May 14 2010

The Australian Internet Filter

Senator Conroy is the first name I think of when the Australian Internet Filter is mentioned.

I watched him on television this morning, and when he mentioned that some people call this the “Conroy Filter” I thought I would look into it a bit more.

Not being affected by this I haven’t really thought too deeply about it, and of course, with politicians being involved, I wouldn’t believe anything I read on either side of the argument anyway.

My first reading of the day was at www. abc.net.au on the 2007 article announcing this Filter, and I immediatey noticed this comment from Senator Conroy: “Senator Conroy says anyone wanting uncensored access to the internet will have to opt out of the service“.  Assuming this is still correct, then anyone who does not wish to be censored, can avoid being censored.

Does this not invalidate any argument against it ?

However, to keep looking into this further…

The main points of the filter seem to be to exclude content that the Australian Classification Board deems unclassifiable for Australia.

Classification policy
In Australia, it is a legal requirement that films, computer games and some publications be classified before sale. The Commonwealth, States and Territories share responsibility for this regulation under the National Classification Scheme and all jurisdictions have legislation.
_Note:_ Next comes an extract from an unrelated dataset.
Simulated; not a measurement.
{"formula": "InCrCl6", "space_group": "C2", "property": "phonon spectrum", "method": {"name": "harmonic phonons by finite displacements in r²SCAN+U+rVV10", "program": "The DFT code for the forces and phonopy 4.13 for the interpolation, with our own scripts for the force constants and sums", "known_error": "In our tests of r²SCAN on magnetic insulators, mostly with a U, the highest optical frequency at Γ, without any longitudinal shift, was typically 1% from the measured one and at worst 35% (17 crystals), and the entropy, which lacks the spins' part, up to 22% too low (4)."}, "notes": ["The force constants are from frozen waves at 8 distinct wavevectors, on a superlattice that is at least 12 Å across.", "Its magnetic state has less symmetry than its space group, as has any distortion that comes with it, which can split modes, and where it makes two kinds of one named point, the softer is listed.", "The LO–TO splitting is from Born charges and ε∞ found by perturbation theory with PBEsol+U, on the crystal as relaxed in PBEsol+U, with a U of 2.8 eV on Cr, so the longitudinal modes and the highest frequency are less sure than the rest.", "The optical frequencies at Γ are without the shift of the longitudinal modes.", "The sums over the modes are given whether or not the crystal survives to each temperature, and leave out anharmonicity, thermal expansion and the spins' part.", "An instability between the calculated wavevectors could be missed, as could a weak one to a uniform strain.", "The Debye temperature is that of a Debye spectrum with the same mean frequency, and can lie far from the usual one, which rests on the sound waves.", "The dispersion's lines are in the reciprocal axes of the conventional cell, and run from Γ up to the wave that doubles the primitive cell. A point with * is interpolated, which is least sure for the lowest branches, and can make a real mode imaginary. At ζ = 0 the longitudinal modes have their shift for that direction. The moments make some equivalent directions unlike. Each line is only one of those, and its indices don't say which.", "Wavevectors q are in the reciprocal axes of the conventional cell. After ≡ comes the shortest equivalent one.", "The remaining notes are on the crystal's structure and ground state.", "In our tests on five chlorides and bromides, the gap in r²SCAN with a U was up to 1.5 eV too narrow.", "r²SCAN+U+rVV10 can choose the wrong magnetic order, or give one to a crystal that really has none."], "caution": "Some of these results are doubtful; see the notes after them.", "values": {"has_imaginary_modes": false, "highest_frequency_cm-1": 367, "optical_frequencies_at_gamma_cm-1": [83, 98, 101, 130, 133, 135, 147, 176, 177, 207, 210, 238, 240, 256, 276, 279, 284, 287, 320, 324, 347], "highest_longitudinal_frequency_at_gamma_cm-1": 360, "frequencies_at_zone_boundary_cm-1": {"q = (0, 0, 1/2)": [24, 25, 51, 89, 98, 99, 132, 133, 135, 142, 177, 177, 205, 209, 239, 239, 256, 277, 278, 280, 286, 321, 324, 367], "q = (1, 0, 0) ≡ (0, 1, 0)": [36, 51, 66, 100, 102, 107, 120, 120, 130, 138, 171, 174, 214, 219, 238, 244, 255, 276, 282, 285, 297, 331, 337, 348], "q = (1/2, 1/2, 0)": [42, 52, 67, 100, 104, 108, 119, 121, 133, 136, 169, 171, 214, 221, 240, 247, 255, 279, 282, 284, 293, 326, 334, 347], "q = (1/2, 1/2, 1/2)": [45, 52, 70, 96, 101, 104, 121, 124, 131, 133, 171, 173, 211, 220, 241, 245, 253, 280, 282, 285, 288, 331, 335, 345], "q = (1, 0, 1/2) ≡ (0, 1, 1/2)": [49, 51, 73, 98, 104, 104, 119, 124, 131, 133, 169, 171, 210, 224, 243, 248, 257, 279, 281, 284, 286, 330, 334, 340]}, "dispersion_cm-1": {"(ζ, 0, 0)": {"ζ = 0": [0, 0, 0, 83, 99, 101, 133, 133, 144, 147, 177, 179, 208, 210, 240, 241, 256, 279, 284, 287, 296, 321, 342, 350], "ζ = 1/4*": [25, 33, 55, 81, 100, 103, 126, 132, 137, 147, 172, 174, 210, 215, 239, 244, 256, 279, 283, 286, 294, 322, 341, 348], "ζ = 1/2*": [48, 60, 72, 85, 100, 106, 118, 126, 130, 142, 169, 170, 210, 224, 240, 247, 256, 278, 282, 284, 292, 329, 334, 346], "ζ = 3/4*": [53, 61, 69, 92, 96, 99, 118, 126, 132, 141, 169, 172, 211, 225, 240, 245, 257, 276, 282, 284, 293, 331, 340, 342], "ζ = 1": [36, 51, 66, 100, 102, 107, 120, 120, 130, 138, 171, 174, 214, 219, 238, 244, 255, 276, 282, 285, 297, 331, 337, 348]}, "(0, ζ, 0)": {"ζ = 0": [0, 0, 0, 83, 98, 102, 130, 135, 145, 148, 176, 179, 207, 211, 238, 242, 256, 276, 283, 286, 300, 324, 344, 347], "ζ = 1/4*": [8, 16, 31, 83, 98, 103, 126, 137, 141, 150, 176, 177, 209, 212, 238, 243, 256, 276, 283, 286, 299, 325, 344, 345], "ζ = 1/2*": [20, 29, 60, 80, 98, 103, 122, 134, 137, 148, 173, 175, 213, 213, 236, 243, 257, 276, 282, 286, 298, 329, 340, 346], "ζ = 3/4*": [33, 41, 74, 86, 99, 105, 121, 127, 133, 142, 171, 174, 214, 218, 237, 244, 256, 276, 282, 285, 297, 332, 336, 347], "ζ = 1": [36, 51, 66, 100, 102, 107, 120, 120, 130, 138, 171, 174, 214, 219, 238, 244, 255, 276, 282, 285, 297, 331, 337, 348]}, "(0, 0, ζ)": {"ζ = 0": [0, 0, 0, 85, 98, 101, 130, 133, 136, 147, 176, 177, 207, 210, 238, 240, 256, 276, 279, 284, 287, 321, 324, 360], "ζ = 1/8*": [8, 10, 20, 86, 98, 100, 130, 133, 136, 146, 177, 177, 207, 209, 238, 240, 257, 277, 279, 283, 286, 321, 324, 362], "ζ = 1/4*": [16, 18, 36, 87, 98, 100, 132, 133, 135, 144, 177, 177, 207, 208, 239, 240, 257, 277, 279, 282, 286, 321, 324, 364], "ζ = 3/8*": [22, 23, 48, 88, 98, 99, 132, 133, 135, 143, 177, 177, 206, 209, 239, 240, 257, 278, 278, 280, 286, 321, 324, 366], "ζ = 1/2": [24, 25, 51, 89, 98, 99, 132, 133, 135, 142, 177, 177, 205, 209, 239, 239, 256, 277, 278, 280, 286, 321, 324, 367]}}, "density_of_states": {"bin_width_cm-1": 20, "percent_of_modes": [0, 2, 6, 4, 7, 6, 12, 3, 8, 0, 6, 5, 10, 5, 12, 0, 8, 4, 0]}, "mean_frequency_cm-1": 193, "mean_frequency_by_element_cm-1": {"In": 131, "Cr": 248, "Cl": 194}, "debye_temperature_of_the_mean_frequency_K": 370, "widest_gap_cm-1": 26, "branch_groups": [{"branches": 6, "range_cm-1": [0, 108], "kinetic_energy_percent": {"Cl": 65, "In": 27}}, {"branches": 4, "range_cm-1": [117, 150], "kinetic_energy_percent": {"Cl": 77, "In": 14}}, {"branches": 2, "range_cm-1": [167, 179], "kinetic_energy_percent": {"Cl": 77, "Cr": 16}}, {"branches": 2, "range_cm-1": [205, 228], "kinetic_energy_percent": {"Cl": 98}}, {"branches": 3, "range_cm-1": [236, 259], "kinetic_energy_percent": {"Cl": 92}}, {"branches": 4, "range_cm-1": [276, 300], "kinetic_energy_percent": {"Cl": 89}}, {"branches": 3, "range_cm-1": [320, 367], "kinetic_energy_percent": {"Cr": 56, "Cl": 41}}], "zero_point_energy_meV_per_atom": 35.8, "vibrational_free_energy_meV_per_atom": {"50 K": 35, "100 K": 31, "200 K": 14, "298 K": -15, "600 K": -143, "1000 K": -372}, "vibrational_entropy_J_per_K_mol_atoms": {"50 K": 3.8, "100 K": 10.8, "200 K": 23.0, "298 K": 31.8, "600 K": 48.5, "1000 K": 61.0}, "isochoric_heat_capacity_J_per_K_mol_atoms": {"50 K": 6.5, "100 K": 14.0, "200 K": 20.8, "298 K": 22.9, "600 K": 24.4, "1000 K": 24.7}, "isochoric_specific_heat_at_298_K_J_per_g_K": 0.483, "mean_on_site_force_constant_N_per_m": {"In": 169, "Cr": 226, "Cl": 93}, "rms_displacement_along_one_axis_at_298_K_Å": {"In": 0.125, "Cr": 0.116, "Cl": 0.137}, "rms_displacement_along_one_axis_at_0_K_Å": {"In": 0.042, "Cr": 0.046, "Cl": 0.058}, "rms_displacement_by_axis_at_298_K_Å": {"In": {"a": 0.114, "b": 0.111, "c": 0.143}, "Cr": {"a": 0.11, "b": 0.107, "c": 0.127}, "Cl": {"a": 0.135, "b": 0.133, "c": 0.143}}}, "structure": {"cell": {"a": 6.217, "b": 10.75, "c": 6.172, "beta": 109.23}, "sites": [["In", "2a", 0, 0, 0], ["Cr", "2a", 0, 0.6671, 0], ["Cl", "4c", 0.2234, 0.8236, 0.2393], ["Cl", "4c", 0.2325, 0.663, 0.7657], ["Cl", "4c", 0.2379, 0.5148, 0.2372]], "relaxed_in": "r²SCAN+U+rVV10 (U = 1 eV on Cr)", "starting_structure": "a calculated one from the Open Quantum Materials Database"}, "ground_state": {"method": "r²SCAN+U+rVV10", "program": "dft", "energy_above_hull_meV_per_atom": 7, "magnetic_order": "antiferromagnetic"}, "notes_on_the_results": {"notes": ["The zone's boundary is listed only where a wave doubles the cell. The softest mode there has 55% of its kinetic energy on Cl, 32% on In and 14% on Cr, and moves the atoms mostly along b.", "The displacements are rough, since they rest on long waves that slide layers, chains or molecules past one another.", "The forces are those of its calculated antiferromagnetic order at 0 K."]}, "run_times": {"this_property": ["r²SCAN+U+rVV10 single point, 226 runs (spin-polarised): from 14 s (16 atoms, 72 k-points) to 3.2 min (32 atoms, 36 k-points) on 16 vCPUs, summing to 4.2 h.", "PBEsol+U single point (16 atoms, 30 k-points, spin-polarised): 48 s on 4 vCPUs (Intel Xeon).", "PBEsol+U relaxation, 3 runs (16 atoms, spin-polarised): from 8 s (24 k-points, 2 steps) to 47 s (30 k-points, 9 steps) on 16 vCPUs, summing to 68 s.", "PBEsol+U single point with band energies, 2 runs (16 atoms, 108 k-points, spin-polarised): 18 s (bands at 69 k-points) and 29 s (bands at 108 k-points) on 16 vCPUs (AMD EPYC).", "PBEsol+U DFPT permittivity and Born charges with their ground state (16 atoms, 40 k-points, further k-points of its own for the field's response, spin-polarised): 27 s on 16 vCPUs (AMD EPYC).", "phonopy, phonon spectrum and thermal properties from given force constants (8 atoms): 3 s on 4 vCPUs (AMD EPYC).", "phonopy, phonon density of states from given force constants (8 atoms): 3 s on 4 vCPUs (AMD EPYC).", "phonopy, phonon dispersion from given force constants (8 atoms): 2 s on 4 vCPUs (AMD EPYC).", "Together these used 68 vCPU-hours."]}}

Senator Conroy said that Internet content comes under the same classification, and is already covered by this for web sites hosted in Australia.  The new filter would bring content hosted outside Australia under the same regulations.

At this point, I will re-iterate that I know very little about this filter, but my first impressions are that it sounds a good idea in principle.

  1. The Government says: Pornography will become harder for children to easily access.
  2. The main anti-filter organisation says: The filter will not prevent children from accessing inappropriate material.

Obviously one of these is wrong.  My personal view, based on common sense logic, is that the Anti-filter organisation is wrong, and that is not a good starting point for them in my opinion.

Inappropriate material

Currently young children can easily access inappropriate material, and a filter would probably give a 95% fix to this aspect.
However, do we need a mandatory filter, or individual filters set up by the parents ?  Common sense says that “individual filters set up by the parents” would do the job perfectly, to cover this aspect of things.  But on this occasion “common sense” didn’t work.

In 2006 the Federal Government gave every Australian household the opportunity to obtain a FREE Internet filter software package, such as Integard, which was able to block inappropriate websites and monitoring chat programs.  This FREE filter was available until the end of 2008.

It appears this was not sufficiently used by parents.

Effects to the speed of the Internet

I have read a few comments that the filter will reduce the speed of the Internet, and Senator Conroy this morning stated that this was untrue.  He also stated in 2007:

“There are people who are going to make all sorts of statements about the impact on the [internet] speed,”  “The internet hasn’t ground to a halt in the UK, it hasn’t ground to a halt in Scandinavian countries and it’s not grinding the internet to a halt in Europe. “

I can’t help but wonder on this point… Does Europe have an Internet filter ?

6 June 2004 www.guardian.co.uk
British Telecom has taken the unprecedented step of blocking all illegal child pornography websites in a crackdown on abuse online. The decision by Britain’s largest high-speed internet provider will lead to the first mass censorship of the web attempted in a Western democracy.

Is the Australian one similar to the above British one ?

From the nocleanfeed website:

The list of material to be banned includes much more than child sexual abuse material. The category of material that has been ‘refused classification’ includes websites about euthanasia, controversial movies such as ‘Ken Park’ and ‘Baise-moi’, and many games that are designed for people over 16 years of age.

But even here, I then read that access to those games for people over 16 years of age will not actually be banned, but will be looked into to be considered if they are suitable or not.  And again, I wonder about the original point: “Senator Conroy says anyone wanting uncensored access to the internet will have to opt out of the service”.

I did wonder about the term CLEAN FEED, and noticed it being used in June 2004, in the United Kingdom at: www.theregister.co.uk/2004/06/07/bt_cleanfeed_analysis

BT has begun fleshing out its plans to block its Internet users from accessing websites containing illegal images of child abuse.
The system, called Cleanfeed, will censor access to several thousand websites on a blacklist compiled by UK Internet trade body, the Internet Watch Foundation (IWF). The blacklist features sites contain images of child sexual abuse that are “illegal to view” in the UK, under the 1978 Child Protection Act.

It is obvious that this is not a simple and understandable proposal, from either side of the fence. I will stay sitting on the fence until I know more about it.

I will continue to read up, and add more to this page as I do so.